### Problem details
Return only that part of the material below which starts with the line containing "field, magnetization) |" and goes on through the line containing "-58 meV per magnetic atom | - |", restated exactly.

================================

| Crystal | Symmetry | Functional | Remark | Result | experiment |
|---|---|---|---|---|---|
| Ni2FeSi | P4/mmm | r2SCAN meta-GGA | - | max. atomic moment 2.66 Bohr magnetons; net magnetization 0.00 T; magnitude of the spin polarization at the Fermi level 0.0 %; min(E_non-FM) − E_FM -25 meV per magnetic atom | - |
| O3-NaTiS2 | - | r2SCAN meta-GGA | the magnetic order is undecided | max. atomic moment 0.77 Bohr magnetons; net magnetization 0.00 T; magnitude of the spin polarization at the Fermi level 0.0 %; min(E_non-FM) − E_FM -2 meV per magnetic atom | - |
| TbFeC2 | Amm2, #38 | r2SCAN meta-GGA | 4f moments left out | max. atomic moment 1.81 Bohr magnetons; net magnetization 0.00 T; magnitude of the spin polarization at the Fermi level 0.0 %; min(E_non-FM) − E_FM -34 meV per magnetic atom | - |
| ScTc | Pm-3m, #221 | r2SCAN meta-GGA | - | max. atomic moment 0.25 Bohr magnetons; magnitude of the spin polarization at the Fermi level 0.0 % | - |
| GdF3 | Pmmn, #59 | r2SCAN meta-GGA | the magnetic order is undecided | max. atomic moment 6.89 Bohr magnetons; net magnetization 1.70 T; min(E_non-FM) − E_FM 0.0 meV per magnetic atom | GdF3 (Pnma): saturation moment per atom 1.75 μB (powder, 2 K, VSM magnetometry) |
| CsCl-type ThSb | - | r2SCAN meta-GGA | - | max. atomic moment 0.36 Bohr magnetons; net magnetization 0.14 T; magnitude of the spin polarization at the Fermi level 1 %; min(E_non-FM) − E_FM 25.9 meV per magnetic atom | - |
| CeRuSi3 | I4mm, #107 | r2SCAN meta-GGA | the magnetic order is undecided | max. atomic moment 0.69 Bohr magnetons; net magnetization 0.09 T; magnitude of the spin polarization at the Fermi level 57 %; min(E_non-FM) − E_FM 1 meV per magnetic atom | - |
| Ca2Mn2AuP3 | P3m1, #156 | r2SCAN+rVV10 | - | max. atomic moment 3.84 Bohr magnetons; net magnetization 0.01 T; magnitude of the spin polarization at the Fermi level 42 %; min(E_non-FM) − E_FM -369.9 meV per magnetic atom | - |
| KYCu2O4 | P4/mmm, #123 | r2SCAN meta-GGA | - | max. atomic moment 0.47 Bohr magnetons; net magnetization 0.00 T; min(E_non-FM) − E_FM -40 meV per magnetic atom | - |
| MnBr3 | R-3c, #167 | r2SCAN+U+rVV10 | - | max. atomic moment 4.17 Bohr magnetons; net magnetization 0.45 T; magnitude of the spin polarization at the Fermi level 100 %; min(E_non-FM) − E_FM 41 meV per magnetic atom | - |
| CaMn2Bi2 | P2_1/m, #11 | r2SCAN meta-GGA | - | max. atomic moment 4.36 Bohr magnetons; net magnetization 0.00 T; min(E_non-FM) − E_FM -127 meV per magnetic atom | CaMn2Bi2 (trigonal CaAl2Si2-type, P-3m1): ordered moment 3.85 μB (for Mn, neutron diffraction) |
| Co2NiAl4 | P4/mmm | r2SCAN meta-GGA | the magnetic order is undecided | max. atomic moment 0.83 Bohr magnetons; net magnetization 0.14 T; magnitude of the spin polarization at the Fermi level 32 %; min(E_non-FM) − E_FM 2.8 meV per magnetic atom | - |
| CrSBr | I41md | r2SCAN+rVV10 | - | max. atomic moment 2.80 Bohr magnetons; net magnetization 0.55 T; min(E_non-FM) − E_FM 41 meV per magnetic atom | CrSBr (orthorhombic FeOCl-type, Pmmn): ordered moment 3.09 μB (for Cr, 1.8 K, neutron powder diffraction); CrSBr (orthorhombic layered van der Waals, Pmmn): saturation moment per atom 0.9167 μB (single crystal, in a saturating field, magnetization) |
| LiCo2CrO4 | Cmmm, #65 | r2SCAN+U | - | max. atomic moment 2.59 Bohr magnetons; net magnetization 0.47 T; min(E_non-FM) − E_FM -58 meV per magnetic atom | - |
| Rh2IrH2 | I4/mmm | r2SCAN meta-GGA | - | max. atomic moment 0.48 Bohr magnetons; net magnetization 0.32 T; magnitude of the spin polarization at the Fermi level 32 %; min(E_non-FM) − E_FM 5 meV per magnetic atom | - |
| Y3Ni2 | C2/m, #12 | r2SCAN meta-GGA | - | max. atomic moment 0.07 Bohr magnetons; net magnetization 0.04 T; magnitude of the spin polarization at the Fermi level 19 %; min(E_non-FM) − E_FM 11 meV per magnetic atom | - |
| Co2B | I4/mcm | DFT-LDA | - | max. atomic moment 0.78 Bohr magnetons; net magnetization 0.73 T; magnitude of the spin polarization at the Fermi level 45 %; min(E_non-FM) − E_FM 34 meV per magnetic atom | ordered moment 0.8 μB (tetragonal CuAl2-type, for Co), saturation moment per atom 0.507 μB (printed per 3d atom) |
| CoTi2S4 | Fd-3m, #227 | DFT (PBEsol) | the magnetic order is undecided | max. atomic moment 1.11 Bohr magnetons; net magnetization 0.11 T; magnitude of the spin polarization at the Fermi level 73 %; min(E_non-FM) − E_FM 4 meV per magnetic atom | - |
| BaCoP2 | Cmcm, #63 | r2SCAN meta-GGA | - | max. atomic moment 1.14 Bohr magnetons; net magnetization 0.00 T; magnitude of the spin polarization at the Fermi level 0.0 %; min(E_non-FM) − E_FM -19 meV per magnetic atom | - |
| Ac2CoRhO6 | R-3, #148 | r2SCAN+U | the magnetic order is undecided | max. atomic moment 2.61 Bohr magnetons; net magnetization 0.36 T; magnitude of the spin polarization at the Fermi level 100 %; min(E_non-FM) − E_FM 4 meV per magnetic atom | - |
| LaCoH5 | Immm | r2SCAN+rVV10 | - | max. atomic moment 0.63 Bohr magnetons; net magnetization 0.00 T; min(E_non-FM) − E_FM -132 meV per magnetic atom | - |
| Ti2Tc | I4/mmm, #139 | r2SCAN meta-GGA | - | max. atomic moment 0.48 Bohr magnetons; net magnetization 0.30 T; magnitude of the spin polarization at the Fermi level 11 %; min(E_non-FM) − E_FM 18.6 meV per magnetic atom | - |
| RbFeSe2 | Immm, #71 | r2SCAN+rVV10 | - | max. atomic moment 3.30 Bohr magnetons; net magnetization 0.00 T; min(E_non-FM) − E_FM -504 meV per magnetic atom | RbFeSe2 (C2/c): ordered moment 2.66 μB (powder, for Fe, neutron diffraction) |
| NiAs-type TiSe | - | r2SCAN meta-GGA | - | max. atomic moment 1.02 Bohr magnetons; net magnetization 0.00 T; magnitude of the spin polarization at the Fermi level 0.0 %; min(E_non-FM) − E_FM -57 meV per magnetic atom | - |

================================

### Result for this exercise
| CrSBr | I41md | r2SCAN+rVV10 | - | max. atomic moment 2.80 Bohr magnetons; net magnetization 0.55 T; min(E_non-FM) − E_FM 41 meV per magnetic atom | CrSBr (orthorhombic FeOCl-type, Pmmn): ordered moment 3.09 μB (for Cr, 1.8 K, neutron powder diffraction); CrSBr (orthorhombic layered van der Waals, Pmmn): saturation moment per atom 0.9167 μB (single crystal, in a saturating field, magnetization) |
| LiCo2CrO4 | Cmmm, #65 | r2SCAN+U | - | max. atomic moment 2.59 Bohr magnetons; net magnetization 0.47 T; min(E_non-FM) − E_FM -58 meV per magnetic atom | - |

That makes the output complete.